The implication was stacking so many talented players on top of each other at one position could have diminishing returns if it leads to a mass exodus later.

That is because highly regarded quarterback recruits transferring if they don’t play early has become increasingly common, a trend Ohio State benefited from in picking up current starter Justin Fields from Georgia.

The Buckeyes have also had quarterbacks Tate Martell and Matthew Baldwin transfer out since the beginning of 2019 and brought in Kentucky transfer Gunnar Hoak.

Martell was a composite four-star prospect in the class of 2017 while Baldwin was a four-star the following year.

In 2018, Ohio State saw Joe Burrow transfer to LSU upon not winning a spring competition with Dwayne Haskins. They had both been four-star recruits in high school.

“Like we always say, you come to Ohio State to compete,” said Day, who was quarterbacks coach and offensive coordinator in 2017 and ’18 before replacing Urban Meyer as head coach last year. “And if you don’t want to compete, this probably isn’t the right place for you..

“So if a quarterback’s coming here, they’re coming here to be in the Heisman Trophy conversation, to win a national championship and be a first-round draft pick. So if they can’t beat out the guy who’s here, how are they going to go become a Heisman Trophy winner and a first round draft pick? It’s all about competing, and I get it. You know, guys want to play. Maybe Ohio State’s not for everybody, but the guys who come here, they want to be great. They want to compete. They love Ohio State. They understand what they’re getting themselves into, and they come here to compete.”

Day talks quarterback recruiting and more

Quarterback depth, even if it is more elusive in today’s college football, remains important.

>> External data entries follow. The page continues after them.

Rough figures, taken from calculations and perturbed at random

{"compound": "Ge", "system": "interstitial F atom with charge -1, diamond-cubic", "method": "approximate r2SCAN", "activation energy for migration (in all three dimensions) [eV]": 0.77}
{"compound": "La2O3", "system": "interstitial Ni atom with charge 0, hexagonal", "method": "approximate HSE06", "rate-limiting migration barrier (within the (0 0 1) plane) [eV]": 1.49}
{"compound": "ZrO2", "space_group": "P21/c", "system": "interstitially diffusing Ni carrying total charge +2, monoclinic", "method": "approximate HSE06", "remark": "At the highest saddle the closed shell isn't the lowest electronic state; If the spin changes on the way, to 2 unpaired electrons, the barrier in r2SCAN could be as low as 3.06 eV; If the spin changes on the way, to 2 unpaired electrons, the barrier in HSE06 could be as low as 2.79 eV", "hopping barrier for long-range diffusion (within the (1 0 0) plane) [eV]": 3.32}
{"compound": "Sc2O3", "space_group": "Ia-3", "system": "He migration by the interstitial mechanism, bixbyite, charge 0", "method": "approximate HSE06", "migration barrier (in all three dimensions) [eV]": 0.89}
{"compound": "CoSi2", "system": "diffusing C interstitials, fluorite-type", "method": "approximate r2SCAN", "remark": "The final single points moved r2SCAN's barrier by -0.31 eV, so it depends on the k-points, or on which electronic state a run finds; In r2SCAN a form with the displaced host atom further from the guest, or the host further rearranged, lies up to 0.5 eV below the lowest compact form", "migration barrier (at least along [0 1 1]) [eV]": 0.87}
{"compound": "bulk 2H-WSe2", "system": "-1 state of interstitial Br", "method": "approximate r2SCAN", "remark": "r2SCAN's barrier changed by -0.36 eV from the smaller supercell to the larger, so it may not be converged in the cell's size", "energy barrier for diffusion (excluding formation) (within the (0 0 1) plane) [eV]": 1.56}
{"compound": "zinc-blende InP", "system": "vanadium diffusing interstitially, charge state +3, unpaired electrons: 2", "method": "approximate r2SCAN", "remark": "The program warned of excitonic_instability at the lowest form or on the highest hop, so an electronic state may not be the lowest", "E_mig for 3D diffusion [eV]": 1.57}
{"compound": "Al2O3", "system": "Co_i [+1], corundum, unpaired electrons: 2", "method": "approximate HSE06", "long-range migration barrier (within the (0 0 1) plane) [eV]": 2.84}
{"compound": "AlN", "system": "Zn_Al bound to a nearest-neighbour Al vacancy with charge -4, wurtzite", "method": "approximate r2SCAN", "remark": "The guest and the vacancy have formal charges of one sign, so they may repel, and be kept together only by the definition", "migration barrier (within the (0 0 1) plane) [eV]": 2.58}
{"compound": "SiC", "space_group": "P63mc", "system": "migration of interstitial Ca, 4H, charge +2", "method": "approximate r2SCAN", "energy barrier for diffusion (excluding formation) (within the (0 0 1) plane) [eV]": 2.63}
{"compound": "zinc-blende AlAs", "system": "0 state of O atom at an interstitial site", "method": "approximate r2SCAN", "remark": "The program warned of excitonic_instability at the lowest form or on the highest hop, so an electronic state may not be the lowest", "migration barrier (in all three dimensions) [eV]": 1.49}
{"compound": "Co", "space_group": "P63/mmc", "system": "Au migration by the vacancy mechanism, hcp, on Co's site, paired with a vacancy of Co", "method": "approximate r2SCAN", "migration barrier (in all three dimensions) [eV]": 0.88}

Ohio State provided perhaps the best reminder of that in 2014 when the Buckeyes went through three quarterbacks on the way to the national title. Four-star J.T. Barrett replaced an injured five-star Braxton Miller in the preseason, and three-star Cardale Jones stepped in for an injured Barrett in the postseason.

“You just never know how it’s gonna shake out,” Day said. “The other part of it is you get a chance to develop here in what I think is the best offense in the country. And you’re learning about drop-back passing. You’re learning about progressions. You’re learning about protections and all those type of things, and I think that’s one of the big reasons why these guys love being here as a quarterback.”

Day also rejected the idea of needing to recruit a player intended to be a backup — essentially trading raw ability for added stability in the event of another exodus of highly rated recruits to the NFL or other schools.

“I totally have thought about it, totally have talked about it, but if someone’s coming here to be the backup, they’re probably not gonna make it anyways because of what we just talked about. You know, I’m saying?” Day said. “If they’re coming here, they’re coming here to play. And we want guys who want to play, and so I know what you’re saying. It makes sense. It’s just not realistic that I can find. But it’s always a concern because only one quarterback plays.”

Since Centerville star Kirk Herbstreit became then-first-year coach John Cooper’s first Ohio State recruit in 1988, 13 of 35 Buckeye quarterback signees have transferred out.

Eleven became full-year starters, and only five stayed through the end of their eligibility if they were not the starter heading into their senior year.

The latter has become increasingly rare as Kenny Guiton (Class of 2009) and Justin Zwick (’02) are the only ones of the group to sign since 2000.

(That does not include Stroud or Miller, since they just arrived, or Fields, since he was a transfer.)

“At Ohio State if you come to play quarterback, you’re the shortstop for the New York Yankees,” Day said. “That’s what I was told when I got here, and I believe it. It starts right there. If you have a quarterback, you’ve got a chance. If you don’t, you don’t.

“So I’m going to try to get the best players to develop that room into being the best in the country. It’s still early in the process, but that’s the goal.”

If he signs when eligible next December, Ewers will be the fourth Ohio State quarterback recruit from Texas in the past 14 years, joining Guiton (Houston Eisenhower), Barrett (Wichita Falls Rider) and Baldwin (Lake Travis).